*Work instruction*. Among the lines below, take the one holding "[r2SCAN] (010)-oriented monoclinic", the one holding "We ran r2SCAN+U+rVV10", and all lines between them. Set them down exactly.

= = =

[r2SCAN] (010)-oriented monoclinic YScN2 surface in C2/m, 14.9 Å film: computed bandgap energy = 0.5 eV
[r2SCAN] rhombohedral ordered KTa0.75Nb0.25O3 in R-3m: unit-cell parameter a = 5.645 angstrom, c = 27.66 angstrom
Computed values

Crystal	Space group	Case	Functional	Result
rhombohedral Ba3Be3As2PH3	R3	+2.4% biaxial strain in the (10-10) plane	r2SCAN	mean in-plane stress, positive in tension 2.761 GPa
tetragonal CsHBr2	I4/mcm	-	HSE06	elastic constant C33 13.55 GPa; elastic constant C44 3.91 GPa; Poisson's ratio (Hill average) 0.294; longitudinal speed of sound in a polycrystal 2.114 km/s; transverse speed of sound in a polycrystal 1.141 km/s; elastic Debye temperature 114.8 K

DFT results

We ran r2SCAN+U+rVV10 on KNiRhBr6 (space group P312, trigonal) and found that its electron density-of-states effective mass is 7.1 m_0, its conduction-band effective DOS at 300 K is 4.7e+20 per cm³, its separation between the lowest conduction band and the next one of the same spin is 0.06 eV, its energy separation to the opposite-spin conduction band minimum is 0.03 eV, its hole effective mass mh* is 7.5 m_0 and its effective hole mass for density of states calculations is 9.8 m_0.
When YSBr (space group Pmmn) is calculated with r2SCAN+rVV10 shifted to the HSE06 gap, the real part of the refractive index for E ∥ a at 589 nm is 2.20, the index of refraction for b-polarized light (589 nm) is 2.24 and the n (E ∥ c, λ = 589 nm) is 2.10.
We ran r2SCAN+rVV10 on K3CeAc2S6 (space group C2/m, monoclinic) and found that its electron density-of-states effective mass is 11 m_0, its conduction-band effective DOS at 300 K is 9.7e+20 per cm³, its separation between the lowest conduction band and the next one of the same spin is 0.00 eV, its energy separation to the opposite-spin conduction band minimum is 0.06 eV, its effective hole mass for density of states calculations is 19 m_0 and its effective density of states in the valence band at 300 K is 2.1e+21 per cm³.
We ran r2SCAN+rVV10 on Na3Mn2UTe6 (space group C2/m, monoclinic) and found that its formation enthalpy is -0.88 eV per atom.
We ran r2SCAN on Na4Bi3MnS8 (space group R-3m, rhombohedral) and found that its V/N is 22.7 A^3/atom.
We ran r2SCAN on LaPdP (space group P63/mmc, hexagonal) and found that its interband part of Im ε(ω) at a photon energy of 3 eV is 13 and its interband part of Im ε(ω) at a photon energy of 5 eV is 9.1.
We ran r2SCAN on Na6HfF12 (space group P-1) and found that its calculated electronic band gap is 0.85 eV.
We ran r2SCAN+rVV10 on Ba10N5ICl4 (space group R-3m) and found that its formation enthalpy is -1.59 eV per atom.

= = =

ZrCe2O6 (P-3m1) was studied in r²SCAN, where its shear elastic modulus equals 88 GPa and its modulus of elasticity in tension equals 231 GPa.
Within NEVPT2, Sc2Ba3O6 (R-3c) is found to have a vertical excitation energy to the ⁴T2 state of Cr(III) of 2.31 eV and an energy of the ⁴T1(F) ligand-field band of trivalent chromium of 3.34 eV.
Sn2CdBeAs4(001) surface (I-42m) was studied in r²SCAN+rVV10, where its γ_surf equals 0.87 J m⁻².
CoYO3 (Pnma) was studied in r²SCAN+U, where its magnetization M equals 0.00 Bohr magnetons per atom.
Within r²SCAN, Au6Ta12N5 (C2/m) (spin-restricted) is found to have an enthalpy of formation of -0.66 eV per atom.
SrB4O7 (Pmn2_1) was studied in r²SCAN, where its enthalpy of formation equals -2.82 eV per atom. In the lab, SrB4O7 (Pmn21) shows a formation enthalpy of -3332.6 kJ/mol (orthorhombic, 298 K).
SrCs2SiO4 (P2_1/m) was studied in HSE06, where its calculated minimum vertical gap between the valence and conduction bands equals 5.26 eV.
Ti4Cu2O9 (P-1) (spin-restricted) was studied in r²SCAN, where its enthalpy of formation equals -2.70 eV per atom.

= = =

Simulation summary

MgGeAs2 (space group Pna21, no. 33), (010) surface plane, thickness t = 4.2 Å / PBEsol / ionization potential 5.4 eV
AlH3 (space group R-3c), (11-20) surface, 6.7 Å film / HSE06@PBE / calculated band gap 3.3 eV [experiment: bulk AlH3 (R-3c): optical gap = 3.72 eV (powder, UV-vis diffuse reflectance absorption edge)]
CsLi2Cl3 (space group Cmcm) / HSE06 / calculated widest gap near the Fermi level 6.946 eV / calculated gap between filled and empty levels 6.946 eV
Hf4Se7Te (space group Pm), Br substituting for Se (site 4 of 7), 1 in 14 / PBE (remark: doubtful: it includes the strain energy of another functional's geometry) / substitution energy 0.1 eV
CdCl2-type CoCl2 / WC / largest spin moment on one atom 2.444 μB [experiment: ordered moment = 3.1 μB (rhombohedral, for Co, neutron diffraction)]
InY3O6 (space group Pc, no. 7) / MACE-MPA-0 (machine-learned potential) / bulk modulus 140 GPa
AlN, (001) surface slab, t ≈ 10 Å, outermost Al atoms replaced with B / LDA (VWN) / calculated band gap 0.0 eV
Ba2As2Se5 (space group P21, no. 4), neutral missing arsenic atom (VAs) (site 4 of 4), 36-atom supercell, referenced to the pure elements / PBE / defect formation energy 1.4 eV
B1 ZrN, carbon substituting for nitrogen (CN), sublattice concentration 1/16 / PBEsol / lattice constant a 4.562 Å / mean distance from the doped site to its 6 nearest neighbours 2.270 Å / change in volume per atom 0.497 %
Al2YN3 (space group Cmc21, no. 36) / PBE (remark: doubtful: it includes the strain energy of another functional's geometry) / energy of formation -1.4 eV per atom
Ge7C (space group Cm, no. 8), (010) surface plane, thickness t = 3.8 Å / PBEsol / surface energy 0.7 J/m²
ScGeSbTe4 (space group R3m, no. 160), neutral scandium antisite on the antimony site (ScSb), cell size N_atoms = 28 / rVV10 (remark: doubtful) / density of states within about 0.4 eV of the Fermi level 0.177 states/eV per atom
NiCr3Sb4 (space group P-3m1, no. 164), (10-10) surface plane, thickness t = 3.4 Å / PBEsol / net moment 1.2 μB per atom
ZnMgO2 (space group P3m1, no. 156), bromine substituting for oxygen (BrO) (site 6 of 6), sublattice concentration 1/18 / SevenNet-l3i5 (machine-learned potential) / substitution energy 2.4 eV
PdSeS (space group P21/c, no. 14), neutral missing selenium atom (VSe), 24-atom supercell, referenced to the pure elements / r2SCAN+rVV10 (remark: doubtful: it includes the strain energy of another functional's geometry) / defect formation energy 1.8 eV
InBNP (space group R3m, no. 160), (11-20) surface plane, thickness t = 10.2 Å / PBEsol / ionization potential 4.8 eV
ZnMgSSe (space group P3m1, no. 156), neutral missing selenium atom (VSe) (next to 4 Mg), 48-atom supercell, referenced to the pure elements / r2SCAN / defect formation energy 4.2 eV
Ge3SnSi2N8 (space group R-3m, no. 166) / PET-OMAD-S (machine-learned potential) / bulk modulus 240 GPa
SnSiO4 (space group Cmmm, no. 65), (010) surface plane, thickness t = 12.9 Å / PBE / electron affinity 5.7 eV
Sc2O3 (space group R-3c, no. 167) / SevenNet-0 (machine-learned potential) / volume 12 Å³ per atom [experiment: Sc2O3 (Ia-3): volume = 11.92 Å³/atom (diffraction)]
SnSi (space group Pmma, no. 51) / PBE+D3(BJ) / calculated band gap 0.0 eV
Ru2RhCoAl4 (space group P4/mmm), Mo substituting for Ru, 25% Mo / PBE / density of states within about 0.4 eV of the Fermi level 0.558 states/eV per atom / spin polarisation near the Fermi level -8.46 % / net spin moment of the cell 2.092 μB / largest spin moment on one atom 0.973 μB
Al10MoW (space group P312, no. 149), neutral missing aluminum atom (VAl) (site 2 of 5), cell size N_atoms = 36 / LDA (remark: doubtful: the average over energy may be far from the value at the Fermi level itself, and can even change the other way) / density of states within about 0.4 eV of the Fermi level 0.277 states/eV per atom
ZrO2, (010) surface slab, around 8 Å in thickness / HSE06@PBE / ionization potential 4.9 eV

= = =

*Reply*.
[r2SCAN] (010)-oriented monoclinic YScN2 surface in C2/m, 14.9 Å film: computed bandgap energy = 0.5 eV
[r2SCAN] rhombohedral ordered KTa0.75Nb0.25O3 in R-3m: unit-cell parameter a = 5.645 angstrom, c = 27.66 angstrom
Computed values

Crystal	Space group	Case	Functional	Result
rhombohedral Ba3Be3As2PH3	R3	+2.4% biaxial strain in the (10-10) plane	r2SCAN	mean in-plane stress, positive in tension 2.761 GPa
tetragonal CsHBr2	I4/mcm	-	HSE06	elastic constant C33 13.55 GPa; elastic constant C44 3.91 GPa; Poisson's ratio (Hill average) 0.294; longitudinal speed of sound in a polycrystal 2.114 km/s; transverse speed of sound in a polycrystal 1.141 km/s; elastic Debye temperature 114.8 K

DFT results

We ran r2SCAN+U+rVV10 on KNiRhBr6 (space group P312, trigonal) and found that its electron density-of-states effective mass is 7.1 m_0, its conduction-band effective DOS at 300 K is 4.7e+20 per cm³, its separation between the lowest conduction band and the next one of the same spin is 0.06 eV, its energy separation to the opposite-spin conduction band minimum is 0.03 eV, its hole effective mass mh* is 7.5 m_0 and its effective hole mass for density of states calculations is 9.8 m_0.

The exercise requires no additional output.